More on commodity buying, Black Swans and 300 yard slices…

We’re coming back to Bubba Watson, Betfair and commodity hedging today.

We gave the general warning yesterday that commodity trading is not for the faint hearted – like sports betting with anything other than a small amount of money! I started my career with Mars Confectionery, and the amount of money, effort and creativity that Mars put into Cocoa trading  - everything from advanced weather forecasting to analysing the political situation in cocoa growing countries – was extraordinary.

But it was worth it when your losses from cocoa trading, if you got it wrong, could wipe out your entire year’s profit, as Rowntree’s found in the ealry seventies. They went “short”, expecting prices to fall, but they didn’t. Then the market realised that Rowntree’s were vulnerable, which in itself pushed prices up further.. goodbye annual profit.

So I'm cautious!
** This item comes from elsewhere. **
[1.85, 4.718, 18.804], [3.944, 10.905, 18.584], [8.087, 3.299, 19.269], [1.857, 9.506, 19.084], [3.929, 3.313, 19.275], [6.006, 9.526, 19.101], [3.931, 8.187, 19.779], [6.004, 1.865, 19.822], [8.079, 8.203, 19.779], [1.852, 1.858, 19.822], [6.007, 6.702, 20.242], [8.079, 0.388, 20.167], [1.844, 6.702, 20.242], [3.933, 0.388, 20.186], [6.001, 4.151, 21.335], [8.078, 10.362, 21.285], [1.844, 4.153, 21.337], [3.93, 10.364, 21.275], [8.078, 2.638, 21.783], [1.854, 8.894, 21.78], [3.924, 2.643, 21.783], [5.999, 8.892, 21.799], [1.849, 1.282, 22.368], [3.927, 7.479, 22.302], [5.997, 1.282, 22.378], [8.087, 7.485, 22.291], [6.014, 6.084, 22.879], [8.071, 12.32, 22.808], [1.851, 6.083, 22.894], [3.928, 12.316, 22.818], [8.084, 4.598, 23.313], [1.845, 10.848, 23.304], [3.936, 4.595, 23.319], [5.998, 10.855, 23.313], [8.077, 2.059, 24.425], [1.853, 8.355, 24.414], [3.926, 2.057, 24.464], [6.002, 8.374, 24.422], [1.846, 0.557, 24.866], [3.942, 6.877, 24.823], [6.004, 0.579, 24.91], [8.074, 6.898, 24.81], [3.923, 11.613, 25.376], [6.011, 5.488, 25.451], [8.075, 11.592, 25.364], [1.858, 5.486, 25.436]]}}, {"contact_face": "(01-11)", "contact_strains_percent": [3.1, 2.6], "area_angstrom2": 86.3, "formula": "Al20As35Ga39In21Pt30", "electron_barrier_eV": 0.61, "hole_barrier_eV": 0.75, "interface_energy_J_per_m2": 0.76, "rough_electron_barriers_at_the_semiconductors_upper_and_lower_faces_from_the_field_in_its_middle_eV": [0.54, 0.68], "k_mesh": [4, 4, 1], "largest_force_eV_per_angstrom": 0.065, "relaxation_settled": true, "thickest_mixed_layer_angstrom":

I have the occasional bet, only on things I think I know something about (sport involving humans, not animals, and music), and only with  small amounts of money for fun. But I do believe that long-odds events happen more often than the “market” thinks in golf.

I don’t bet regularly I should say, but a few weeks back, I bet on Brandt Snedecker (at about 25-1) to win a big US tournament when he was 4 shots behind with four to play. The leader, a rookie, came to the last hole, still four shots ahead, a par 4, went in the water, shot 8, and lost the play off to Snedecker!

Perhaps that fits with the Black Swan theories of Nassim Nicholas Taleb, who believes that markets have consistently under-estimated the probability of “outlier” events that basic statistics suggest are incredibly unlikely.  I’m sure his ideas have influenced commodity trading over the last few years, and it does strike me that strange things happen more often than people expect, not just in business, but in golf, and probably sport generally.

Taleb’s ideas really should be understood by anyone seriously involved with commodity buying and indeed supply chain risk more generally. He would suggest that risk events – such as natural disasters, as well as more man-made market crashes and failures – have occurred much more regularly than most historical and statistical model predicted. (It’s all down to incorrect assumptions about the statistical distributions underpinning random events, for you Maths fans...)

Certainly, we should put significant effort into thinking about events that have a very low probability, but would have very high consequences if they were to happen. Taleb’s theory means that if the real probability of an event is perhaps one in a hundred, rather than one in a thousand or less (as suggested by traditional modelling), then we should obviously pay a lot more attention to it.

So.. that got a bit heavy after starting with Betfair!

And just to finish – for golf fans only. Don’t think that Bubba’s shot in the play-off the other night was a fluke. He has a track record of playing amazing shots – just watch this. This is his second shot on one of the longest par 5 holes in the world - 663 yards. After hitting his drive 350 yards, he hits his second, with a Driver off the fairway, 305 yards to the green, including (deliberately) slicing it at least 50 yards right to left around the corner. Very special.